One quick check, when searching for a range of K contiguous slots, is to find the largest power of two less than or equal to K/2. Any K continuous zero slots must contain at least one Fenwick-aligned range of slots of size <= K/2 that is entirely filled with zeros. You could search the Fenwick tree from the top for such chunks of aligned zeros and then look for the first one that can be extended to produce a range of K contiguous zeros.

In your example the lowest level contains 0s or 1s and the upper level contains sums of descendants. Finding stretches of 0s would be easier if the lowest level contained 0s where you are currently writing 1s and a count of the number of contiguous zeros to the left where you are currently writing zeros, and the upper levels contained the maximum value of any descendant. Updating would mean more work, especially if you had long strings of zeros being created and destroyed, but you could find the leftmost string of zeros of length at least K with a single search to the left branching left where the max value was at least K. Actually here a lot of the update work is done creating and destroying runs of 1,2,3,4... on the lowest level. Perhaps if you left the lowest level as originally defined and did a case by case analysis of the effects of modifications you could have the upper levels displaying the longest stretch of zeros starting at any descendant of a given node - for quick search - and get reasonable update cost.

Answer 4

@Erik covered a reasonable sounding algorithm. However, note that this problem has a lower complexity bound of Ω(N/K) in the worst-case.

Proof:

Consider a reduced version of the problem where:

• N and K are both powers of 2
• N > 2K >= 4

Suppose your input array is made up of (N/2K) chunks of size 2K. One chunk is of the form K 0s followed by K 1s, every other chunk is the string "10" repeated K times. There are (N/2K) such arrays, each with exactly one solution to the problem (the beginning of the one "special" chunk).

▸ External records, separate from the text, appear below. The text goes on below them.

[HISS] NbCoNi (space group Cmcm): average DOS within approximately ±0.2 eV of the Fermi level = 0.371 states/eV per atom, Hill-averaged shear modulus G_H = 97.58 GPa, Young's modulus (Voigt–Reuss–Hill average) = 259.1 GPa, Poisson's ratio from the Hill-averaged bulk and shear moduli = 0.327, longitudinal sound velocity v_l (polycrystalline) = 6.388 km s⁻¹, transverse wave speed c_T in a polycrystalline solid = 3.236 km s⁻¹
[PBEsol+SOC] UCo4Sn (space group F-43m): average DOS within approximately ±0.2 eV of the Fermi level = 1.224 states/eV per atom
[mBEEF] PtCu3Al6 (space group P3m1): average DOS within approximately ±0.2 eV of the Fermi level = 0.278 states/eV per atom
[vdW-DF-C09] Li4RhAg3 (space group R-3m): average DOS within approximately ±0.2 eV of the Fermi level = 0.288 states/eV per atom
[PBEsol] Os2B3 (space group P63/mmc): average DOS within approximately ±0.2 eV of the Fermi level = 0.181 states/eV per atom, Hill-averaged shear modulus G_H = 209.8 GPa, Young's modulus (Voigt–Reuss–Hill average) = 526.2 GPa, C11 = 549.9 GPa, C12 = 215.8 GPa, C33 = 897.1 GPa
[r²SCAN] Y2Cu2In (space group P4/mbm): average DOS within approximately ±0.2 eV of the Fermi level = 0.746 states/eV per atom
[LDA (VWN)] La3PdNi2 (space group P4/mmm): average DOS within approximately ±0.2 eV of the Fermi level = 0.923 states/eV per atom
[PBEsol+SOC] PtCu6 (space group R-3): average DOS within approximately ±0.2 eV of the Fermi level = 0.319 states/eV per atom
[PBEsol] CoNi2Ga (space group P4/mmm): average DOS within approximately ±0.2 eV of the Fermi level = 1.085 states/eV per atom, average band velocity magnitude at E_F = 2.086 10⁵ m/s, electron spin polarization in an energy window around E_F = -68.20 %, Hill-averaged shear modulus G_H = 75.77 GPa, Young's modulus (Voigt–Reuss–Hill average) = 202.4 GPa, C11 = 240.5 GPa
[rev-vdW-DF2] WZrTe4 (space group Cmm2): average DOS within approximately ±0.2 eV of the Fermi level = 0.611 states/eV per atom
[r²SCAN] TiNbNi2Zn2 (space group P-3m1), +1.5% biaxial strain in the (0001) plane, other dimensions held: average DOS within approximately ±0.2 eV of the Fermi level = 0.481 states/eV per atom, energy relative to the unstrained structure = 6.861 meV per atom, ⟨σ_∥⟩ (tension positive) = 5.797 GPa
[OFR2] A15 Ta3Au, -3% (111) biaxial strain, out-of-plane dimension fixed: average DOS within approximately ±0.2 eV of the Fermi level = 1.377 states/eV per atom
[HSE06+D3(BJ)] TiSnTaS6 (space group R3): average DOS within approximately ±0.2 eV of the Fermi level = 0.147 states/eV per atom
[MS-PBEl] FePt2Ga (space group P4/mmm): average DOS within approximately ±0.2 eV of the Fermi level = 0.352 states/eV per atom, average band velocity magnitude at E_F = 3.274 10⁵ m/s, electron spin polarization in an energy window around E_F = -55.93 %, largest local spin magnetic moment μ_spin = 2.885 μ_B
[PBEsol] In4AlPBi4 (space group Imm2), at the lattice parameters of In4AlPSb4: average DOS within approximately ±0.2 eV of the Fermi level = 0.085 states/eV per atom
[PBEsol] Sc3RuIr2Al3 (space group P-62m) (remark: doubtful): average DOS within approximately ±0.2 eV of the Fermi level = 0.774 states/eV per atom
[r²SCAN] Hf (space group R-3m): average DOS within approximately ±0.2 eV of the Fermi level = 0.916 states/eV per atom, average band velocity magnitude at E_F = 3.976 10⁵ m/s
[PBEsol] RbNaLiNiO2 (space group I-4m2), at the lattice parameters of KNaLiNiO2: average DOS within approximately ±0.2 eV of the Fermi level = 0.753 states/eV per atom, electron spin polarization in an energy window around E_F = -100 %, largest local spin magnetic moment μ_spin = 0.732 μ_B
[PBEsol+SOC] La2NiCuSi4 (space group Amm2): average DOS within approximately ±0.2 eV of the Fermi level = 0.298 states/eV per atom
[optB88-vdW] PbZnTe2 (space group R-3m), pressurized to 1.5 GPa: average DOS within approximately ±0.2 eV of the Fermi level = 0.208 states/eV per atom, average band velocity magnitude at E_F = 5.664 10⁵ m/s
[OFR2] CoNi2InSb (space group P-6m2): average DOS within approximately ±0.2 eV of the Fermi level = 0.890 states/eV per atom
[r2SCAN+rVV10] Ru3GaC (space group Pm-3m): average DOS within approximately ±0.2 eV of the Fermi level = 0.874 states/eV per atom
[SG4] Hf2RuPt3Si4 (space group P-4m2), pressurized to 15 GPa: average DOS within approximately ±0.2 eV of the Fermi level = 0.318 states/eV per atom
[MS0] TiRuNi3Al3 (space group Amm2), +0.8% axial strain in the [100] direction: average DOS within approximately ±0.2 eV of the Fermi level = 0.602 states/eV per atom
[r²SCAN] DyZnSi (space group P-6m2): average DOS within approximately ±0.2 eV of the Fermi level = 1.542 states/eV per atom, average band velocity magnitude at E_F = 1.583 10⁵ m/s, electron spin polarization in an energy window around E_F = -76.46 %, largest local spin magnetic moment μ_spin = 4.942 μ_B
[r²SCAN] Hf2Ge (space group I4/mcm): average DOS within approximately ±0.2 eV of the Fermi level = 0.367 states/eV per atom
[LDA] β-zirconium (space group Im-3m): average DOS within approximately ±0.2 eV of the Fermi level = 1.836 states/eV per atom, average band velocity magnitude at E_F = 4.030 10⁵ m/s
[LDA] U2Ta (space group P6/mmm): average DOS within approximately ±0.2 eV of the Fermi level = 1.502 states/eV per atom, average band velocity magnitude at E_F = 2.121 10⁵ m/s
[rMS-RPBEl] CaCu6Si2 (space group P4/mmm): average DOS within approximately ±0.2 eV of the Fermi level = 0.281 states/eV per atom
[MS-B86bl] V2CrTi (space group P4/mmm): average DOS within approximately ±0.2 eV of the Fermi level = 1.662 states/eV per atom, average band velocity magnitude at E_F = 3.414 10⁵ m/s
[PBEsol] IrAg7 (space group Fm-3m), at the lattice parameters of IrPd7: average DOS within approximately ±0.2 eV of the Fermi level = 0.398 states/eV per atom, Hill-averaged shear modulus G_H = 62.73 GPa, Young's modulus (Voigt–Reuss–Hill average) = 174.2 GPa, C11 = 299.0 GPa, C12 = 239.6 GPa, C44 = 102.9 GPa
[PBEsol] Sc3VRu4 (space group R-3m), under biaxial strain of +1.5% in the (0001) plane: average DOS within approximately ±0.2 eV of the Fermi level = 0.584 states/eV per atom, energy relative to the unstrained structure = 5.457 meV per atom, ⟨σ_∥⟩ (tension positive) = 3.942 GPa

Let n = log2(N), k = log2(K). Let us also define the root node of the tree as being at level 0 and the leaf nodes as being at level n of the tree.

Note that, due to our array being made up of aligned chunks of size 2K, level n-k of the tree is simply going to be made up of the number of 1s in each chunk. However, each of our chunks has the same number of 1s in it. This means that every node at level n-k will be identical, which in turn means that every node at level <= n-k will also be identical.

What this means is that the tree contains no information that can disambiguate the "special" chunk until you start analyzing level n-k+1 and lower. But since all but 2 of the (N/K) nodes at that level are identical, this means that in the worst case you'll have to examine O(N/K) nodes in order to disambiguate the solution from the rest of the nodes.